Facebook 'allowed ISIS extremists to be introduced through suggested friends feature'

The social networking media giant has already been heavily criticised for failing to remove terrorist-related material from its platform.

It has now come under fire for allowing them to form new networks around the world, as well as recruit new members to their cause.

Researchers analysed the Facebook activities of 1,000 ISIS supporters in 96 countries and found that users with radical Islamist views were routinely introduced to each other via the Facebook feature, according to a report in The Sunday Telegraph.

The Facebook tool is meant to connect people who share common interests or highlight people also using the site who they may want to connect with.

But without substantial checks terrorists are able to exploit the site to communicate with other extremists and their supporters.

The research is due to be published later this month in a report by the Counter Extremism Project a non profit that has called on tech companies to do more to remove known extremist and terrorist material online.

A researcher on the report Robert Postings said: "Facebook, in their desire to connect as many people as possible have inadvertently created a system which helps connect extremists and terrorists.”

Once a connection has been made, and Facebook’s failure to successfully tackle extremist content means jihadists are able to radicalise vulnerable targets.

In one example uncovered by the researchers, an Indonesian ISIS supporter sent a friend request to a non-Muslim user in New York in March 2017.

 

During the initial exchange the American user said he was not religious, but had an interest in Islam.

Over the following weeks and months the Indonesian user began sending increasingly radical messages and links including pro-ISIS propaganda, all of which were liked by his target.

Mr Postings said: “Over a period of six months the [US based user] went from having no clear religion to becoming a radicalised Muslim supporting Isil.”

The study also examined the extent to which Facebook was failing to tackle terrorist material on its site.

Of the 1,000 ISIS supporting profiles examined by researchers, less than half of the accounts had been suspended by Facebook six months later.

Mr Postings said: "Removing profiles that disseminate IS propaganda, calls for attacks and otherwise support the group is important… the fact that the majority of pro-ISIS profiles in this database have gone unremoved by Facebook is exceptionally concerning."

Even when terrorist material was identified and the offending posts removed, the user was often allowed to remain on the site.

The report also highlighted numerous examples of pro-ISIS accounts being reinstated after the user complained to moderators about their suspension.
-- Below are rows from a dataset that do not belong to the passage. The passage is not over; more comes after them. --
H 6.487 5.657 -6.107
Si 3.708 2.178 -6.008
Si -0.01 8.578 -5.988
Si 7.457 8.635 -5.956
As 7.31 2.272 -5.802
As 1.854 5.332 -5.774
As -1.853 5.417 -5.763
As 3.749 8.422 -5.786
As 5.58 11.809 -5.738
H 3.636 2.141 -4.519
H -0.013 8.529 -4.498
H 7.476 8.69 -4.469
H 7.391 4.278 -3.455
H 3.665 10.709 -3.484
H -0.043 4.325 -3.4
As 1.823 1.072 -2.211
As 3.701 4.281 -2.222
As 1.826 7.491 -2.186
As 5.563 7.485 -2.244
As 9.285 7.537 -2.201
As -0.034 10.741 -2.208
Si 7.414 4.274 -1.96
Si 3.689 10.722 -1.995
Si -0.055 4.285 -1.91
Si 3.719 6.431 -1.163
Si 7.437 6.461 -1.169
Si 1.813 9.649 -1.161
Si 5.591 9.643 -1.21
Si 1.863 3.212 -1.145
Si 5.534 3.186 -1.145
Si -0.019 6.46 -1.083
Si 1.813 3.229 1.19
Si 3.776 6.427 1.16
Si 7.465 6.436 1.161
Si 1.873 9.711 1.164
As 5.637 5.356 2.204
As 3.711 8.586 2.2
As 1.98 5.365 2.255
Si 3.696 6.449 6.817

As in place of one Si atom (As49H16Si79, charge +1), loosely relaxed in r2SCAN+rVV10:
144
Lattice="-7.4435 -12.8925 0 -14.887 0 0 0 0 -15.9167" pbc="T T T"
Si -16.648 -9.615 -14.797
Si -5.681 -9.607 -14.794
Si -3.719 -6.432 -14.769
Si -5.551 -3.208 -14.753
Si -1.884 -3.208 -14.751
Si -11.157 -0.121 -14.801
Si -7.428 -0.008 -14.773
Si -3.719 -0.031 -14.752
Si -0.007 -0.005 -14.771
Si -13.044 -9.651 -14.741
Si -9.284 -9.649 -14.74
Si -14.879 -6.473 -14.741
Si -7.452 -6.471 -14.743
Si -11.165 -6.448 -14.736
Si -12.997 -3.219 -14.742
Si -9.329 -3.218 -14.746
As -18.609 -10.75 -14.053
Si -11.162 -10.753 -13.927
Si -14.891 -4.293 -13.927
Si -7.431 -4.291 -13.929
As -14.889 -10.761 -13.683
As -7.437 -10.757 -13.68
As -16.761 -7.519 -13.682
As -13.025 -7.522 -13.673
As -9.304 -7.519 -13.669
As -5.567 -7.512 -13.681
As -11.161 -4.299 -13.672
As -3.717 -4.299 -13.683
As -13.031 -1.065 -13.683
As -9.287 -1.066 -13.683
As -5.581 -1.074 -13.683
As -1.854 -1.073 -13.686
H -18.603 -10.755 -12.541
H -11.163 -10.747 -12.437
H -14.885 -4.294 -12.437
H -7.441 -4.292 -12.439
H -14.895 -8.602 -11.42
H -7.44 -8.602 -11.419
H -3.723 -2.151 -11.424
H -11.165 -2.145 -11.418
As -20.466 -11.816 -10.168
As -16.756 -11.817 -10.173
As -13.031 -11.819 -10.177
As -9.302 -11.82 -10.181
As -18.611 -8.606 -10.172
As -11.168 -8.595 -10.174
As -16.75 -5.377 -10.178
As -13.026 -5.376 -10.175
As -9.308 -5.375 -10.172
As -5.584 -5.379 -10.181
As -14.887 -2.149 -10.18
As -7.449 -2.149 -10.18
Si -14.89 -8.598 -9.928
Si -7.446 -8.598 -9.927
Si -11.168 -2.151 -9.926
Si -3.724 -2.152 -9.933
Si -18.61 -12.87 -9.109
Si -11.166 -12.868 -9.124
Si -20.45 -9.684 -9.109
Si -16.771 -9.685 -9.11
Si -13.005 -9.685 -9.117
Si -9.329 -9.686 -9.118
Si -3.723 -6.45 -9.124
Si -14.889 -6.423 -9.118
Si -11.166 -6.449 -9.115
Si -7.444 -6.423 -9.117
Si -16.726 -3.239 -9.124
Si -13.051 -3.239 -9.118
Si -9.283 -3.238 -9.117
Si -5.608 -3.24 -9.125
Si -7.446 -0.003 -9.123
Si 0 -0.002 -9.123
Si -16.721 -9.657 -6.776
Si -13.046 -9.658 -6.784
Si -9.279 -9.656 -6.784
Si -5.604 -9.657 -6.778
Si -14.885 -6.474 -6.784
Si -7.442 -6.474 -6.784
Si -18.607 -6.45 -6.795
Si -11.164 -6.448 -6.788
Si -13 -3.212 -6.784
Si -9.325 -3.213 -6.784
Si -5.558 -3.211 -6.79
Si -1.88 -3.213 -6.791
Si -14.884 -0.001 -6.794
Si -11.163 -0.029 -6.777
Si -7.443 -0.001 -6.794
Si -3.72 -0.026 -6.791
Si -18.605 -10.745 -5.971
Si -11.162 -10.745 -5.976
Si -14.883 -4.298 -5.976
Si -7.439 -4.298 -5.976
As -14.882 -10.751 -5.727
As -7.442 -10.751 -5.728
As -16.75 -7.517 -5.727
As -13.021 -7.521 -5.73
As -9.305 -7.52 -5.727
As -5.577 -7.518 -5.73
As -11.162 -4.303 -5.728
As -3.718 -4.302 -5.736
As -13.029 -1.074 -5.727
As -9.296 -1.076 -5.73
As -5.583 -1.073 -5.735
As -1.856 -1.075 -5.738
H -18.607 -10.744 -4.48
H -11.163 -10.745 -4.484
H -14.885 -4.297 -4.484
H -7.439 -4.298 -4.484
H -14.879 -8.59 -3.469
H -7.457 -8.592 -3.47
H -11.17 -2.173 -3.474
H -3.723 -2.15 -3.47
As -16.736 -11.827 -2.251
As -20.48 -11.823 -2.241
As -13.025 -11.815 -2.225
As -9.308 -11.814 -2.228
As -18.612 -8.581 -2.246
As -11.169 -8.589 -2.215
As -16.744 -5.372 -2.223
As -13.022 -5.378 -2.219
As -9.314 -5.377 -2.216
As -5.59 -5.375 -2.229
As -14.885 -2.153 -2.228
As -7.448 -2.156 -2.232
Si -14.878 -8.59 -1.979
Si -7.46 -8.589 -1.98
Si -11.169 -2.168 -1.984
Si -3.724 -2.151 -1.98
Si -18.607 -12.868 -1.215
Si -11.165 -12.868 -1.168
Si -20.447 -9.682 -1.209
Si -16.777 -9.687 -1.213
Si -13.002 -9.684 -1.158
Si -9.334 -9.685 -1.158
Si -14.886 -6.418 -1.158
Si -7.448 -6.418 -1.16
Si -3.723 -6.436 -1.178
Si -16.726 -3.235 -1.166
Si -13.053 -3.243 -1.16
Si -9.281 -3.241 -1.163
Si -5.607 -3.237 -1.17
Si -7.436 -0.008 -1.182
Si -0.009 -0.005 -1.179
Si -11.168 -6.448 -1.145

In one case a British terror suspect had his Facebook account reinstated nine times after complaining, despite being accused of having posted disturbing ISIS propaganda videos.

Gregory Waters, one of the authors of the report, said: "This project has laid bare Facebook's inability or unwillingness to efficiently address extremist content on their site.

"The failure to effectively police its platform has allowed Facebook to become a place where extensive IS supporting networks exist, propaganda is disseminated people are radicalised and new supporters are recruited."

A spokesman for Facebook said: "There is no place for terrorists on Facebook. We work aggressively to ensure that we do not have terrorists or terror groups using the site, and we also remove any content that praises or supports terrorism.

"Our approach is working – 99 per cent of ISIS and Al Qaeda-related content we remove is found by our automated systems. But there is no easy technical fix to fight online extremism.
"We have and will continue to invest millions of pounds in both people and technology to identify and remove terrorist content."